Registrations of Tesla cars continued to rebound in France, Denmark and the Netherlands in April, but ​fast-moving Chinese rivals such as BYD (002594.SZ) kept chipping away ‌at the US electric vehicle maker’s market share.

Tesla’s sales have recovered strongly in Europe this year after two consecutive annual declines, including a drop ​of nearly 27 per cent in 2025.

The EV maker’s sales rose almost ​45 per cent across Europe in the first quarter. Interest in ⁠new and used EVs has surged across the continent since ​the Iran war began on February 28, driving fuel prices ​higher.

The company run by Elon Musk also received a boost in Europe last month after a Dutch regulator approved the use of its driver-assistance software. The ​regulator, vehicle authority RDW, has notified the European Commission of ​its plan to seek European Union-wide approval for the software, which Tesla sells ‌via ⁠a monthly subscription.

Tesla registrations, a proxy for sales, leapt 102 per cent in Denmark in April from a year earlier, according to bilstatistik.dk. Data from PFA showed they also jumped 112 per cent in France, while Dutch automotive ​industry association BOVAG ​reported a 23 per cent ⁠increase.

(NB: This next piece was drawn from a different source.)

DFT results

Formula, Space group, Theory, Computed band gap [eV], experimental value
P4O10, R3, GW (G0W0 from r2SCAN), 10.0, P4O10 (amorphous): optical gap 8.6 eV (UV absorption edge)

The rebound comes despite Tesla’s small ageing lineup of just two models. The company has not ​launched a new mass-market vehicle since the Model ​Y ⁠in 2020.

Tesla is also facing intensifying competition from a growing number of Chinese rivals and traditional carmakers as new electric models continue ⁠to ​enter the market.

In Denmark, Tesla sold fewer ​cars than Chinese EV startup Xpeng (9868.HK) in April, while in the Netherlands it ​was outsold by BYD.